*TASK PROMPT*
List every firm that the BFC Financial Corporation share offering announcement names as either sole book running manager or co-manager.

*EXCERPTED PASSAGE*
####

BFC Financial Corporation Sells 10,000,000 Shares in Public Offering

Jul 12, 2007, 01:00 ET from BFC Financial Corporation

    FORT LAUDERDALE, Fla., July 12 /PRNewswire-FirstCall/ -- BFC Financial
 Corporation (NYSE:   BFF) ("BFC" or "the Company"), announced today that it
 sold 10,000,000 shares of its Class A Common Stock at a price of $3.40 per
 share for settlement on July 17, 2007. The shares sold by the Company are
 expected to raise net proceeds of approximately $32 million after
 underwriting discounts and commissions. As part of the public offering, the
 Company granted the underwriters an option to purchase up to an additional
 1,500,000 shares to cover over-allotments. The Company intends to use the
 proceeds of the offering to support Levitt Corporation either as a result
 of the proposed merger with Levitt or, if the merger is not consummated, in
 connection with Levitt's previously-announced intention to pursue a rights
 offering and for general corporate purposes.
     JMP Securities LLC was the sole book running manager of the offering,
 with Oppenheimer & Co., SMH Capital Inc. and Ladenburg Thalmann & Co. Inc.
 acting as co-managers.

####

*THE DATA*
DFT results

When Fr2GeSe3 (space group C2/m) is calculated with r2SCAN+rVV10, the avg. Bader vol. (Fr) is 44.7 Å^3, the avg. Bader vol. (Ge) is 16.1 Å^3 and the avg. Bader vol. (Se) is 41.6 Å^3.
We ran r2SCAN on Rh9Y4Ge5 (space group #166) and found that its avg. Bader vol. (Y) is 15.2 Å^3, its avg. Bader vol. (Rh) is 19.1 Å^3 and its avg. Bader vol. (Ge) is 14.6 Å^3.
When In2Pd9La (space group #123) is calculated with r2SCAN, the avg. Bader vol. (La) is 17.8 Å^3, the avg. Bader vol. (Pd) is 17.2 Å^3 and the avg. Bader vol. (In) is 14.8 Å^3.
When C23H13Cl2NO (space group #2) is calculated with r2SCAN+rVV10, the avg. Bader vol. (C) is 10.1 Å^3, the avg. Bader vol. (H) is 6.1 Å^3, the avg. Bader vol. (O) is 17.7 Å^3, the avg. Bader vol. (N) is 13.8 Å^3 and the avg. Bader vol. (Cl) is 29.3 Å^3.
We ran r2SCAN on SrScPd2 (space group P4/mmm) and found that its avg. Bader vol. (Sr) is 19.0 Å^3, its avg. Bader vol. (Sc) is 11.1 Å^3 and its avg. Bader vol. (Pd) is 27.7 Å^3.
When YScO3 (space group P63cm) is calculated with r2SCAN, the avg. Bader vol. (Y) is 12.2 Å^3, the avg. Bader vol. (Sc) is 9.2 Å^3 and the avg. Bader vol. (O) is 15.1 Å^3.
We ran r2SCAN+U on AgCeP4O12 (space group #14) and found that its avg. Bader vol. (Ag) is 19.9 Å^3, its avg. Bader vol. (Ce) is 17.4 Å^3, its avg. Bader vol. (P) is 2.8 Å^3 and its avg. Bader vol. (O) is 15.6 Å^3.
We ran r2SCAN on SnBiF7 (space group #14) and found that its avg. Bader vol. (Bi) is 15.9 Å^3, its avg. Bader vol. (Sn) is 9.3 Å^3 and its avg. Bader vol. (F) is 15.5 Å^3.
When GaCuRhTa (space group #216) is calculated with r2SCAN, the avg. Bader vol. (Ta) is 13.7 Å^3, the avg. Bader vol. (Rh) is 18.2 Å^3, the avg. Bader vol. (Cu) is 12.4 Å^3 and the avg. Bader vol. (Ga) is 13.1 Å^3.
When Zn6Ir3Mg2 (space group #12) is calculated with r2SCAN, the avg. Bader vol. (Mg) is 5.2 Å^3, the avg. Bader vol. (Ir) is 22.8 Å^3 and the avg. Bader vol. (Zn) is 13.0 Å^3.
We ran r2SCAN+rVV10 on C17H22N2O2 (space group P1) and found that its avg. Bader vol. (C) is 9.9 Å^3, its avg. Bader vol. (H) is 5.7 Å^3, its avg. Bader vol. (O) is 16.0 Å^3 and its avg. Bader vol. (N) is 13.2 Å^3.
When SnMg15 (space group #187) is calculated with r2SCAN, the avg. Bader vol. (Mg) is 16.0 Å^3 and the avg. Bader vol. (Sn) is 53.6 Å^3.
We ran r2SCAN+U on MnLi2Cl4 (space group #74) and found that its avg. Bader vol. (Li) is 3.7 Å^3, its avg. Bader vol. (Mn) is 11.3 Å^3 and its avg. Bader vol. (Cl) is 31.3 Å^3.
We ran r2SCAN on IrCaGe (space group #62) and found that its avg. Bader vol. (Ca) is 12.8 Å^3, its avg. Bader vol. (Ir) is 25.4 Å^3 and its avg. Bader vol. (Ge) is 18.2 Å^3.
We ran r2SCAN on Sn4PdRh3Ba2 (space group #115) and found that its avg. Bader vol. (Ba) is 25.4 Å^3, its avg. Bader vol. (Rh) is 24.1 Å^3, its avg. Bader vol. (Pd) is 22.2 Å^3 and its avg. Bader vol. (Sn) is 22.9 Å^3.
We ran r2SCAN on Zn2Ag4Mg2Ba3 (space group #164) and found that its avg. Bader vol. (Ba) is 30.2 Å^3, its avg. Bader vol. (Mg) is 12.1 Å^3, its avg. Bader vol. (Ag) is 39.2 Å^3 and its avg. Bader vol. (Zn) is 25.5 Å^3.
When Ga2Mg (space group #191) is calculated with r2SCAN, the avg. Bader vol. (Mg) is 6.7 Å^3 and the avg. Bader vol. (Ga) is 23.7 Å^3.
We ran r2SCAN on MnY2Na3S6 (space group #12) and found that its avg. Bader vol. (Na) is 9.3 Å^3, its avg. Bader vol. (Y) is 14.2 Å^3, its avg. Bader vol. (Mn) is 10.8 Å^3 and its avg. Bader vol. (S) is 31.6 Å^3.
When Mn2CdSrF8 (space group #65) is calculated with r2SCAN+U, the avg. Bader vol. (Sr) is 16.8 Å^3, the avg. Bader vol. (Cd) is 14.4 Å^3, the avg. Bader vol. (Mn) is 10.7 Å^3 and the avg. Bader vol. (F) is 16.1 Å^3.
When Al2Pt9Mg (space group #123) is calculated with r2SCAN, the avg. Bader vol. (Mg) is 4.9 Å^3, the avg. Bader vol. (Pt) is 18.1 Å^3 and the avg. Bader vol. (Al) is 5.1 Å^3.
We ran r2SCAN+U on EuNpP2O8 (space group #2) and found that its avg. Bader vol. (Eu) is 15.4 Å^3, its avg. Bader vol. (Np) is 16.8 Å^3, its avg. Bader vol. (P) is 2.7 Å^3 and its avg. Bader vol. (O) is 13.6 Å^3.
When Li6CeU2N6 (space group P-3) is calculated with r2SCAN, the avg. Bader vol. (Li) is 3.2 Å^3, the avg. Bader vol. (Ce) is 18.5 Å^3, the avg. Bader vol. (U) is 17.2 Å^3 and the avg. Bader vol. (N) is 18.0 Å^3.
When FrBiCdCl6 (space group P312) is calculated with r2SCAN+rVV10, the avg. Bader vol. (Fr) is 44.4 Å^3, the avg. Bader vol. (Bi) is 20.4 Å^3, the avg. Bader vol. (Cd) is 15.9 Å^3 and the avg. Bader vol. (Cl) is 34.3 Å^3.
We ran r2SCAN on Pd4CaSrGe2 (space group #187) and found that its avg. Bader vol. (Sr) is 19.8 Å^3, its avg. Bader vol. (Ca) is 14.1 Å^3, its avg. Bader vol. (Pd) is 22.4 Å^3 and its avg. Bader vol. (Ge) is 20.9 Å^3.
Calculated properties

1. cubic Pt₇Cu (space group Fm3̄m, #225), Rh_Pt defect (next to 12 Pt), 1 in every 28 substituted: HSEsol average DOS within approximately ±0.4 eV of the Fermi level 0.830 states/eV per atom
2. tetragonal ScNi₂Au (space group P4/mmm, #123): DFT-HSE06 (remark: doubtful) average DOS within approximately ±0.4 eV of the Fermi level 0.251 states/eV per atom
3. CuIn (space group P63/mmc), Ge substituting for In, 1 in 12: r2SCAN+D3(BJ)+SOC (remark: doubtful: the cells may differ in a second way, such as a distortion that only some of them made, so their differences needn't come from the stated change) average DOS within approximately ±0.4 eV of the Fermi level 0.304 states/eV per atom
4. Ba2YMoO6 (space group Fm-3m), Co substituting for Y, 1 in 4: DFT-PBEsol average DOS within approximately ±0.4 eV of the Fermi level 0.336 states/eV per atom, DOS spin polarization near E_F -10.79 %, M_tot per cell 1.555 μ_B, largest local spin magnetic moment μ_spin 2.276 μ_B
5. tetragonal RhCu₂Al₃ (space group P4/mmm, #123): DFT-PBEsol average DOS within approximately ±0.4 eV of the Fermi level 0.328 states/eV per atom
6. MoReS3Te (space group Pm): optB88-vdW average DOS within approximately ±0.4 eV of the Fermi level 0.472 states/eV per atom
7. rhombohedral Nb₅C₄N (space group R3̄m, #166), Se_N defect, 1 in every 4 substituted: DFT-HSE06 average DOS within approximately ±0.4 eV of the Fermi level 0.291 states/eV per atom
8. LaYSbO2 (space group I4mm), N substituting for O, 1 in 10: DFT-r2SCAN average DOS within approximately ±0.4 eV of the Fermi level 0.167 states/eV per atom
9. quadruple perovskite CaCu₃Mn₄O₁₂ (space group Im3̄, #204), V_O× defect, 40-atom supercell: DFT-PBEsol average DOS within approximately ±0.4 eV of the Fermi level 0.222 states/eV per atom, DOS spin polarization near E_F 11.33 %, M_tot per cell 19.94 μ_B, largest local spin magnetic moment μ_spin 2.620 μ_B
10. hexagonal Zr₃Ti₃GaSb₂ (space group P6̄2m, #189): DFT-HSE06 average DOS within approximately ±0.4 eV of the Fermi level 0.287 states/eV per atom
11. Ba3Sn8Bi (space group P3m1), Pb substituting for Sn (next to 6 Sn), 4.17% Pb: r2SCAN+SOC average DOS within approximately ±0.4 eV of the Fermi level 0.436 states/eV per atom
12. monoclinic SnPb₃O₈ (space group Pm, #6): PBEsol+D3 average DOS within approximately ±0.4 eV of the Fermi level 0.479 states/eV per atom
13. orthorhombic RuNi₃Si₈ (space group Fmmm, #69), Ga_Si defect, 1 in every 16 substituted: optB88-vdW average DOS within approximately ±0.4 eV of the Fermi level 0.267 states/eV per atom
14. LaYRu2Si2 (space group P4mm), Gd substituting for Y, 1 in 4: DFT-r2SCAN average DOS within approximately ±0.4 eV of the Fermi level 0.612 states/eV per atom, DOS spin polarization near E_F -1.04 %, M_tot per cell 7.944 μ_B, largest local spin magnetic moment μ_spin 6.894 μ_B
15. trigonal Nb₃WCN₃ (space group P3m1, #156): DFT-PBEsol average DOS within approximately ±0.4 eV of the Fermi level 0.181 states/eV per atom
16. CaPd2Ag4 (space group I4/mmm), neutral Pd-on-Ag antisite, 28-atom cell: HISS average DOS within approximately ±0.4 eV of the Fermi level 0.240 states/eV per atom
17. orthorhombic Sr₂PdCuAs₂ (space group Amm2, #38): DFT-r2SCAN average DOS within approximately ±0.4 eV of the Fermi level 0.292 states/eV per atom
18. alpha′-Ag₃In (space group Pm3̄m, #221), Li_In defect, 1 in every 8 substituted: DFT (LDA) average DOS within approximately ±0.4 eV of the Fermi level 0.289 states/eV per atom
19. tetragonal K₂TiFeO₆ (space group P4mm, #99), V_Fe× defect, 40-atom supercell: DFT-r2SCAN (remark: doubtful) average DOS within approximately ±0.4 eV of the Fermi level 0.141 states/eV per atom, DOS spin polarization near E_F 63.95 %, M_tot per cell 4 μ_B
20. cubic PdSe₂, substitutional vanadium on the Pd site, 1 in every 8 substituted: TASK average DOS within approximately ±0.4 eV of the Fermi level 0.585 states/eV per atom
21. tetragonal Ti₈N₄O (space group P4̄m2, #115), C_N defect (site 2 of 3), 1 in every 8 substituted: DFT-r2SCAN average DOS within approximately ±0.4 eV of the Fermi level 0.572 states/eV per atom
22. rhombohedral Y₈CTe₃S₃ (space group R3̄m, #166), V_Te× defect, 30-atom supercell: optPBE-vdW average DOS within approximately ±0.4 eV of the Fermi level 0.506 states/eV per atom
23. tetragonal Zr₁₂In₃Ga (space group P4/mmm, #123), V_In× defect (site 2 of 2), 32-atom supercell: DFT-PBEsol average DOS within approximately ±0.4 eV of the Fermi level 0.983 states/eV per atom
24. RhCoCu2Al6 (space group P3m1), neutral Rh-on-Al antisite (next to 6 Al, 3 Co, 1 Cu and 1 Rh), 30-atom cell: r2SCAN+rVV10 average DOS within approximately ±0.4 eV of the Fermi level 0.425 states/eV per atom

####

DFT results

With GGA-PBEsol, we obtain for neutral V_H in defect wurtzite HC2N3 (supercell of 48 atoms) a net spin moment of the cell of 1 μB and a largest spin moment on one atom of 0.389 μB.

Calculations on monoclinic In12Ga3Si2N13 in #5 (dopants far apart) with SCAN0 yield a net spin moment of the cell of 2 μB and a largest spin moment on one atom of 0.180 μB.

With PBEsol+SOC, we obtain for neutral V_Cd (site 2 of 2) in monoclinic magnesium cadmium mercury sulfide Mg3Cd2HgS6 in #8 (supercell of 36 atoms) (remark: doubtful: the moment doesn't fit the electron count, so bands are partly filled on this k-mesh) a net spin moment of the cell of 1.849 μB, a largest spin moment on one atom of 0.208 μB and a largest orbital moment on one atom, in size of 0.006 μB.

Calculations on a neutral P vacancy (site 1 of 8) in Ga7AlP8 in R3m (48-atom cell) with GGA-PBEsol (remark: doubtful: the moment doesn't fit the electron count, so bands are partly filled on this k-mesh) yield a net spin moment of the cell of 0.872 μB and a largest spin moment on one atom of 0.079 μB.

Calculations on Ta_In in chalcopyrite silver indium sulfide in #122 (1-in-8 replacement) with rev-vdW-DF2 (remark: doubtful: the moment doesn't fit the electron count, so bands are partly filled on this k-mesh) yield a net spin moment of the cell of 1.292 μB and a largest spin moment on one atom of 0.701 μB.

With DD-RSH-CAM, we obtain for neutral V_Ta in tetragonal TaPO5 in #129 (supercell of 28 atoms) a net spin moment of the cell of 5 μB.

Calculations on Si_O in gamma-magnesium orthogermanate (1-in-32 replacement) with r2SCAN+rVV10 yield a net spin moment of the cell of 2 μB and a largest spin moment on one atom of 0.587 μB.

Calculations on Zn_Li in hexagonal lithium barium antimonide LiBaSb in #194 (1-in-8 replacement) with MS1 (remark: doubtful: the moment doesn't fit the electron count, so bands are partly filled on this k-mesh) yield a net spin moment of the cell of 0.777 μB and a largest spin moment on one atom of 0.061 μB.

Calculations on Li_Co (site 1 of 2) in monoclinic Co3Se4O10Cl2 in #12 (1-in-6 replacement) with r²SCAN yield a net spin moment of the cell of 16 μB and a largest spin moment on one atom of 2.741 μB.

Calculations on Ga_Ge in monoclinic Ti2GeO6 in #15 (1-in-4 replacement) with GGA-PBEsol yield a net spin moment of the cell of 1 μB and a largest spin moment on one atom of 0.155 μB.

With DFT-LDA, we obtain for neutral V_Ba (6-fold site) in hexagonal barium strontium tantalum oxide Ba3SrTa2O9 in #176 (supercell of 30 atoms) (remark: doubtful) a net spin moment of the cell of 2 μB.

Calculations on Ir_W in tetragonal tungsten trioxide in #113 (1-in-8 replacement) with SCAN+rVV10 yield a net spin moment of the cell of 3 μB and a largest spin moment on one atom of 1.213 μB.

####

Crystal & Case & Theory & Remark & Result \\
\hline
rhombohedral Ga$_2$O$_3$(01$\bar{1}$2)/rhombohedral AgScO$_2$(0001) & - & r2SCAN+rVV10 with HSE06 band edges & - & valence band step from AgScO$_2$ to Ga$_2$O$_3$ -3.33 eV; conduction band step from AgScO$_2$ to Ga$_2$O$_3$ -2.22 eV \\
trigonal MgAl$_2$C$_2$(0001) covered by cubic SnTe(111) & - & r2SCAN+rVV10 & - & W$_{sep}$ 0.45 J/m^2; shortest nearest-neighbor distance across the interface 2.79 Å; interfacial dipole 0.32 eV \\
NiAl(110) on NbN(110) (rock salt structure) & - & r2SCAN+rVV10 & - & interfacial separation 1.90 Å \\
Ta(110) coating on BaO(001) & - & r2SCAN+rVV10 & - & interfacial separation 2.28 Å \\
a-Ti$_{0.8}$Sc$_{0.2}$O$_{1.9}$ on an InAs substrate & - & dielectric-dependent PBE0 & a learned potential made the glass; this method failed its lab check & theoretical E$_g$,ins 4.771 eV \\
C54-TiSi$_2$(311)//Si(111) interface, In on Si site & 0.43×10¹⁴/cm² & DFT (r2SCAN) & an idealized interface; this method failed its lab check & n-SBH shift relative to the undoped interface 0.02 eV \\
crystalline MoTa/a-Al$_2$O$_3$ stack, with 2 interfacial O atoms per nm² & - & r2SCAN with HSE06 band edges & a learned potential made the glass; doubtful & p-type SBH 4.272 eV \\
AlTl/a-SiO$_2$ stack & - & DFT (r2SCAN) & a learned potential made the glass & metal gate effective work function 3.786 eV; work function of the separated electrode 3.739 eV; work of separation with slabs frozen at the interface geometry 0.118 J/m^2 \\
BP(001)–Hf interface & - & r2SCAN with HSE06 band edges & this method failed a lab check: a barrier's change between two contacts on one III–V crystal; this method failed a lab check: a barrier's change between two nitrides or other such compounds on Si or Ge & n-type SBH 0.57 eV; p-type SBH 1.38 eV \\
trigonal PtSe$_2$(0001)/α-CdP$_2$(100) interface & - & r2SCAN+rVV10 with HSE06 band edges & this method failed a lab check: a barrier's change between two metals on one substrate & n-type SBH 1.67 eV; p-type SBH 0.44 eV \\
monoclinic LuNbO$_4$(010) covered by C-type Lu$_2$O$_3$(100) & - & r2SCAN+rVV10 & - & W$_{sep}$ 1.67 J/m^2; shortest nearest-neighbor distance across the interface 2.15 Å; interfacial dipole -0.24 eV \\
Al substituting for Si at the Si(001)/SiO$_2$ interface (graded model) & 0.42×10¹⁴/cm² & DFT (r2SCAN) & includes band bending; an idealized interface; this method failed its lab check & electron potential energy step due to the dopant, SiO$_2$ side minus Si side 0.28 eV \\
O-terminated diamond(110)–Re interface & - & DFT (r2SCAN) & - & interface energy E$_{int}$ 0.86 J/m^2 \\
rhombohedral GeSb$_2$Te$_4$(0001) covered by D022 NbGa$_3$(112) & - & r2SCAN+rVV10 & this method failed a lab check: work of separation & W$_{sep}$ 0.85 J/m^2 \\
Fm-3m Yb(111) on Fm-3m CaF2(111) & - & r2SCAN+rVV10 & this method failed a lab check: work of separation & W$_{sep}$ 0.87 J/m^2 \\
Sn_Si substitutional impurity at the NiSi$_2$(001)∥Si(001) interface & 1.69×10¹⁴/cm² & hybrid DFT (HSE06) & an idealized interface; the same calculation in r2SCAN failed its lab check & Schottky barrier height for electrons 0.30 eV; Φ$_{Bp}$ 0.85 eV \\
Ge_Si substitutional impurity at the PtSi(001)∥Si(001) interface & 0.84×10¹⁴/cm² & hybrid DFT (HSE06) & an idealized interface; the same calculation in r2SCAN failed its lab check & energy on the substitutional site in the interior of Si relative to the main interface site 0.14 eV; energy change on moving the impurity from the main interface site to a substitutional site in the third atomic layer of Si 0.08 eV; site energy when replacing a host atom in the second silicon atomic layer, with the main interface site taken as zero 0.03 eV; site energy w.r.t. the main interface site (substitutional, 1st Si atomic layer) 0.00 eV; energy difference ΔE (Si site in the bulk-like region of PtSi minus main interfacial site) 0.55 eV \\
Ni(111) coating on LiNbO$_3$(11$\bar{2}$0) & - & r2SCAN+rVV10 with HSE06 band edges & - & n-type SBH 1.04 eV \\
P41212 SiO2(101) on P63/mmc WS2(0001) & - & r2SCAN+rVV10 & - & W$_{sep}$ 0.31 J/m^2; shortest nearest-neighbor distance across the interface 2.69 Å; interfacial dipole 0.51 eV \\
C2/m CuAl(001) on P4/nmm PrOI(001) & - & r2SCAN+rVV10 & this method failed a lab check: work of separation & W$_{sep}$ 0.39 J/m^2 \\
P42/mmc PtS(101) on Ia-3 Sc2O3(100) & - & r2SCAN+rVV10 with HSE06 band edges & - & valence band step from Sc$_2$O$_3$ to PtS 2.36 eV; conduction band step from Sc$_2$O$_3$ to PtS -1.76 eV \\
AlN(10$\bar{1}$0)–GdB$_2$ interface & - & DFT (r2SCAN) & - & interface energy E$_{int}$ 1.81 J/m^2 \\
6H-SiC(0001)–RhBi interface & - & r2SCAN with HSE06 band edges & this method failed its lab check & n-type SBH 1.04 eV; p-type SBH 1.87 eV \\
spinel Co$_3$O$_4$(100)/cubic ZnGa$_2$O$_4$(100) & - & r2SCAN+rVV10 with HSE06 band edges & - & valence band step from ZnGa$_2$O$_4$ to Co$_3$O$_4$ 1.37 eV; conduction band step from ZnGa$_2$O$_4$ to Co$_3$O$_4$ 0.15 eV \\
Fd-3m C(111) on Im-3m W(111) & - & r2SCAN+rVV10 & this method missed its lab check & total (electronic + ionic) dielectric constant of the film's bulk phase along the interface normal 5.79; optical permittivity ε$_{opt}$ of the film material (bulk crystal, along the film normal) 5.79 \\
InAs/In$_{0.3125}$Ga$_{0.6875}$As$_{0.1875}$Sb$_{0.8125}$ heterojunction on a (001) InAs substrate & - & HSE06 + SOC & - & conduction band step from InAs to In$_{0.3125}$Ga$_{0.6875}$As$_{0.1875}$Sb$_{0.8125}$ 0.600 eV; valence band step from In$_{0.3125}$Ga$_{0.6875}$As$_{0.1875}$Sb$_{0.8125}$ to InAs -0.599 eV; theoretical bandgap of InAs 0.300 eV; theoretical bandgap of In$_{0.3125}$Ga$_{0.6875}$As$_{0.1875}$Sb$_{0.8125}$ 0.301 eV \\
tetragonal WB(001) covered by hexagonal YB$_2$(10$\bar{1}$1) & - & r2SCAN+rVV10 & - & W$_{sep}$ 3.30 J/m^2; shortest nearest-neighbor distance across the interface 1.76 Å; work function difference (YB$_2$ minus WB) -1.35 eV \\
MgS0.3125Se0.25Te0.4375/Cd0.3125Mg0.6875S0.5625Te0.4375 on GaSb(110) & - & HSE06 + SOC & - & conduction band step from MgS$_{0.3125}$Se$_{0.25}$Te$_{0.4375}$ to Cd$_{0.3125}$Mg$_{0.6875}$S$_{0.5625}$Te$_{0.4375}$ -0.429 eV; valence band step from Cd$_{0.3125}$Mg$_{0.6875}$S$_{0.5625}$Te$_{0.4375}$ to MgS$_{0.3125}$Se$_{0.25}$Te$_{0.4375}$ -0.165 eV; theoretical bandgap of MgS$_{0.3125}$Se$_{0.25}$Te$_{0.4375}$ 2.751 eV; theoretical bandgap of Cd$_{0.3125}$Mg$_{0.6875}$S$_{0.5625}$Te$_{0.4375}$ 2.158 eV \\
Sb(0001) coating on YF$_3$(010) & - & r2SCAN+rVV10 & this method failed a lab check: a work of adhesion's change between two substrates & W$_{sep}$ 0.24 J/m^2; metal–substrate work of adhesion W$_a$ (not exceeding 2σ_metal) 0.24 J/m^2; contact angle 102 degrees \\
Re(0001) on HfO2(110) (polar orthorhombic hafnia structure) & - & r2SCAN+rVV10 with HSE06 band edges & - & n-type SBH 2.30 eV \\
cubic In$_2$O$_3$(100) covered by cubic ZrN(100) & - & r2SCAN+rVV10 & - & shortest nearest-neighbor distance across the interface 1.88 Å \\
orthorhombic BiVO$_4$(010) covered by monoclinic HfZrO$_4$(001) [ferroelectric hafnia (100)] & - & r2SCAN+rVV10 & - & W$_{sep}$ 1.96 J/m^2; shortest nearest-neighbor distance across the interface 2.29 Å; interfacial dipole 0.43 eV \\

####

*SOLUTION TO THE PROBLEM*
JMP Securities LLC
Oppenheimer & Co.
SMH Capital Inc.
Ladenburg Thalmann & Co. Inc.